EXERCISE INSTRUCTIONS:
1) According to the text on retrieving support logging from an S3 worker root volume, where can the volume ID of a retained root volume be found?
2) Decide whether each of these statements agrees with the text on retrieving support logging from an S3 worker root volume, answering yes or no and quoting the deciding words exactly: (a) The retained worker volume has to be deleted by hand after a successful S3 copy. (b) With termination protection enabled, the worker keeps running until it is manually terminated. (c) A volume created from the snapshot may be in a different availability zone from the server used to mount it.

(Beginning of TEXT FOR ANALYSIS)

Retreive support logging from a failed S3 worker root volume

How to retreive support logging from a CPM Worker Machine


In cases where an S3 copy is failing, support may request logging from the CPM S3 worker appliance.

This logging can be collected from the retained root volume of a failed worker or by setting termination protection on a running CPM worker instance.

Performing these steps will require attaching and mounting the worker volume to the CPM server or other Linux server for log retrieval.



Step 1: Determine if the worker root volume has been retained:

When the S3 copy task fails with the below message, the worker root volume has automatically been retained and can be used for collecting logs, go to step 2a

  • Error - Backup copy failed
  • Info - Root volume of failed worker i-1234567890abcdef (vol-1234567890abcdef) has been retained
The retained worker volume will be automatically deleted once there is a successful S3 copy

If this message does not appear, or copy task has not yet failed:

With the CPMWorkerMachine instance running, enable "termination protection" on the instance in AWS, then wait for the S3 copy task to fail.
(If the S3 copy fails without producing the above error message, run the copy task again, then enable termination protection)



NOTE: When termination protection is enabled, the worker will not stop running or terminate automatically. It will need to be manually terminated after logs are collected.

When the copy task is failed, go to step 2b.



Step 2a: Attach the failed worker root volume to an instance:

If the root volume has been retained from the failure, first find the detached worker volume in EBS. The volume ID can be found in the backup log.
If the volume cannot be found, double check the session in Backup Manager shows "root volume has been retained" and the volume ID is not mistyped in AWS.

Next, attach this volume to the CPM server instance or other Linux instance.

            
If the CPM server instance cannot be found when attaching the volume, check the region and availability zone of the worker volume match the CPM server.

Once attached, go to step 3.
 

Step 2b: Create a copy of the termination protected worker's volume and attach :

In most cases this should only be done after the S3 copy shows as failed in the CPM console.


      1. Find the worker appliance in AWS and click its Root-device from the description, then click the EBS ID.

           
     

      2. Create a snapshot of the volume and go to the snapshot by following the link on the created snapshot dialog:

           
           


      3. Create a volume from this snapshot. While creating the volume be aware of the availability zone, it will need to match the CPM server or Linux server being used to mount the volume.
          Once the volume has finished creating, click the link on the "Request Succeeded" page.
           
           
           

      4. Finally, attach the volume to the CPM server or other Linux instance of your choosing and go to Step 3.

           



Step 3: Mount the volume within Linux:

Mounting the worker volume to the CPM server will allow retrieving the logs using "download logs" in the CPM UI, please follow the below steps carefully

Once attached, the volume needs to be mounted within the instance.

(End of TEXT FOR ANALYSIS)
(Beginning of SUPPLIED MATERIAL)

Relaxed point defects in HfTi2N2 (Immm)

Each is one defect in a periodic cell, named by the atoms that it adds and removes. Nearby atoms may have rearranged, and its site needn't be the most stable one. Unless it was free, the lattice is the bulk crystal's, which may come from another functional.

Cu in place of one Hf atom (CuHf14N30Ti30), relaxed in r2SCAN:
75
Lattice="0 0 -9.6088 -7.7938 -6.1604 4.8044 -7.7938 6.1604 -4.8044" pbc="T T T"
Ti -9.345 4.118 -12.624
Ti -6.236 4.118 -12.624
Ti -7.791 6.157 -11.49
N -7.791 4.11 -11.23
Hf -12.531 0.016 -9.608
Hf -3.05 0.015 -9.608
Hf -9.34 4.104 -9.608
Hf -6.241 4.104 -9.608
N -14.019 -0.019 -8.004
N -10.923 -0.009 -8.022
N -7.79 -0.013 -8.027
N -4.658 -0.009 -8.022
N -1.563 -0.019 -8.003
N -7.791 4.11 -7.986
Ti -10.915 -2.06 -7.799
Ti -7.791 -2.068 -7.803
Ti -4.667 -2.06 -7.799
Ti -10.903 2.041 -7.788
Ti -7.791 2.043 -7.798
Ti -4.679 2.041 -7.788
Ti -7.791 6.157 -7.725
Ti -12.442 -0.011 -6.588
Ti -9.349 -0.022 -6.623
Ti -6.231 -0.022 -6.623
Ti -3.139 -0.011 -6.587
Ti -9.345 4.118 -6.591
Ti -6.236 4.118 -6.591
N -12.482 -2.068 -6.397
N -9.351 -2.071 -6.39
N -6.23 -2.071 -6.39
N -3.1 -2.068 -6.397
N -12.455 2.044 -6.379
N -9.343 2.037 -6.394
N -6.239 2.037 -6.394
N -3.126 2.044 -6.379
Cu -7.787 -5.136 -4.803
Hf -10.912 -2.085 -4.803
Hf -7.791 -2.076 -4.803
Hf -4.669 -2.086 -4.803
Hf -10.891 2.05 -4.803
Hf -7.791 1.984 -4.803
Hf -4.69 2.05 -4.803
N -12.482 -2.068 -3.21
N -9.351 -2.071 -3.216
N -6.23 -2.071 -3.216
N -3.1 -2.068 -3.21
N -12.455 2.044 -3.227
N -9.343 2.037 -3.213
N -6.239 2.037 -3.213
N -3.126 2.044 -3.227
Ti -9.371 -4.123 -2.966
Ti -6.21 -4.123 -2.966
Ti -12.442 -0.011 -3.019
Ti -9.349 -0.022 -2.984
Ti -6.231 -0.022 -2.984
Ti -3.139 -0.011 -3.019
Ti -10.914 -2.06 -1.808
Ti -7.791 -2.068 -1.803
Ti -4.667 -2.06 -1.807
Ti -10.903 2.041 -1.819
Ti -7.791 2.043 -1.809
Ti -4.679 2.041 -1.818
N -7.79 -4.129 -1.593
N -14.019 -0.019 -1.603
N -10.923 -0.009 -1.584
N -7.79 -0.013 -1.58
N -4.658 -0.009 -1.585
N -1.563 -0.019 -1.603
Hf -9.351 -4.118 0.001
Hf -6.23 -4.118 0.001
Hf -9.361 -0.013 0.001
Hf -6.22 -0.013 0.001
N -7.79 -4.129 1.595
Ti -9.371 -4.123 2.969
Ti -6.21 -4.123 2.968

Cu in place of one Ti atom (CuHf15N30Ti29), relaxed in r2SCAN:
75
Lattice="0 0 -9.6088 -7.7938 -6.1604 4.8044 -7.7938 6.1604 -4.8044" pbc="T T T"
Ti -9.309 4.151 -12.585
Ti -6.272 4.151 -12.585
N -7.791 4.094 -11.196
Hf -9.336 4.047 -9.613
Hf -6.245 4.046 -9.613
N -13.943 0.002 -8.098
N -1.638 0.002 -8.097
N -10.908 0.002 -8.031
N -7.79 0.002 -8.024
N -4.673 0.002 -8.031
N -7.791 4.1 -8.009
Ti -10.914 -2.044 -7.792
Ti -7.791 -2.039 -7.785
Ti -4.667 -2.044 -7.792
Ti -10.914 2.048 -7.792
Ti -7.791 2.043 -7.785
Ti -4.667 2.048 -7.792
Ti -12.484 0.002 -6.651
Ti -3.096 0.002 -6.651
Ti -9.351 0.002 -6.614
Ti -6.23 0.002 -6.614
Ti -9.357 4.109 -6.63
Ti -6.224 4.109 -6.631
N -9.356 -2.052 -6.392
N -6.225 -2.052 -6.392
N -12.487 -2.039 -6.394
N -3.094 -2.039 -6.394
N -12.487 2.042 -6.394
N -3.094 2.042 -6.394
N -9.356 2.056 -6.392
N -6.225 2.056 -6.392
Cu -15.582 0.002 -5.753
Hf -7.791 -6.158 -4.758
Hf -10.913 -2.093 -4.814
Hf -7.79 -2.075 -4.81
Hf -4.668 -2.093 -4.814
Hf -10.913 2.097 -4.814
Hf -7.79 2.078 -4.81
Hf -4.668 2.097 -4.814
N -12.466 -2.056 -3.23
N -9.346 -2.071 -3.233
N -6.235 -2.071 -3.233
N -3.115 -2.056 -3.23
N -12.466 2.06 -3.23
N -9.346 2.074 -3.233
N -6.235 2.075 -3.233
N -3.115 2.06 -3.23
Ti -9.309 -4.147 -2.976
Ti -6.272 -4.147 -2.976
Ti -12.466 0.002 -3.016
Ti -9.351 0.002 -3.024
Ti -6.23 0.002 -3.024
Ti -3.115 0.002 -3.015
Ti -10.893 -2.058 -1.837
Ti -4.688 -2.059 -1.837
Ti -7.791 -2.02 -1.834
Ti -7.791 2.024 -1.834
Ti -10.893 2.062 -1.837
Ti -4.688 2.062 -1.837
N -7.791 -4.091 -1.587
N -14.025 0.002 -1.59
N -10.892 0.002 -1.623
N -7.79 0.002 -1.605
N -4.689 0.002 -1.623
N -1.556 0.002 -1.59
Hf -9.336 -4.043 -0.005
Hf -6.245 -4.042 -0.005
Hf -12.435 0.002 -0.047
Hf -9.346 0.002 -0.01
Hf -6.235 0.002 -0.01
Hf -3.147 0.002 -0.047
N -7.791 -4.097 1.6
Ti -7.791 -6.159 1.811
Ti -9.357 -4.106 2.978
Ti -6.224 -4.106 2.978

Cu in place of one N atom (CuHf15N29Ti30), relaxed in r2SCAN:
75
Lattice="0 0 -9.6088 -7.7938 -6.1604 4.8044 -7.7938 6.1604 -4.8044" pbc="T T T"
Ti -6.235 3.951 -12.553
Ti -9.35 4.11 -12.605
N -7.809 4.092 -11.182
Hf -9.338 0 -9.608
Hf -6.235 0 -9.602
Hf -3.132 0 -9.608
Hf -9.372 4.032 -9.607
Hf -6.235 4.076 -9.616
N -10.874 0 -8.015
N -7.79 0 -8.022
N -4.68 0 -8.022
N -1.596 0 -8.015
N -7.792 4.1 -8.028
Cu -14.029 0 -7.928
Ti -10.914 -2.051 -7.8
Ti -7.786 -2.05 -7.808
Ti -4.684 -2.05 -7.808
Ti -7.786 2.05 -7.808
Ti -4.684 2.05 -7.808
Ti -10.914 2.051 -7.8
Ti -9.323 0 -6.586
Ti -6.235 0 -6.611
Ti -3.147 0 -6.586
Ti -9.353 4.104 -6.63
Ti -6.235 4.109 -6.615
Ti -12.243 0 -6.472
Ti -0.227 0 -6.472
N -12.455 -2.068 -6.378
N -9.337 -2.06 -6.391
N -6.235 -2.054 -6.392
N -3.133 -2.06 -6.391
N -12.455 2.068 -6.378
N -9.337 2.06 -6.391
N -6.235 2.054 -6.392
N -3.133 2.06 -6.391
Hf -10.892 -2.129 -4.803
Hf -7.793 -2.034 -4.81
Hf -4.677 -2.034 -4.81
Hf -7.793 2.034 -4.81
Hf -4.677 2.034 -4.81
Hf -10.892 2.129 -4.803
N -12.472 -2.06 -3.224
N -9.346 -2.049 -3.224
N -6.235 -1.991 -3.22
N -3.124 -2.049 -3.224
N -9.346 2.049 -3.224
N -6.235 1.991 -3.22
N -3.124 2.049 -3.224
N -12.472 2.06 -3.224
Ti -9.35 -4.11 -2.996
Ti -12.466 0 -3.04
Ti -9.346 0 -3.019
Ti -6.235 0 -2.985
Ti -3.124 0 -3.019
Ti -0.004 0 -3.04
Ti -6.235 -3.951 -2.944
Ti -10.911 -2.056 -1.826
Ti -7.814 -2.034 -1.802
Ti -4.656 -2.034 -1.802
Ti -7.814 2.034 -1.802
Ti -4.656 2.034 -1.802
Ti -10.911 2.056 -1.826
N -7.809 -4.092 -1.574
N -14.029 0 -1.62
N -10.876 0 -1.629
N -7.793 0 -1.588
N -4.677 0 -1.588
N -1.594 0 -1.629
Hf -12.38 0 -0.101
Hf -0.09 0 -0.101
Hf -6.235 -4.076 -0.007
Hf -9.372 -4.032 0.002
N -7.792 -4.1 1.581
Ti -9.353 -4.104 2.979
Ti -6.235 -4.109 2.994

(End of SUPPLIED MATERIAL)

ANSWERS FOR EACH ITEM:
1) In the backup log.

2)
(a) No: "The retained worker volume will be automatically deleted once there is a successful S3 copy"
(b) Yes: "the worker will not stop running or terminate automatically. It will need to be manually terminated after logs are collected."
(c) No: "it will need to match the CPM server or Linux server being used to mount the volume."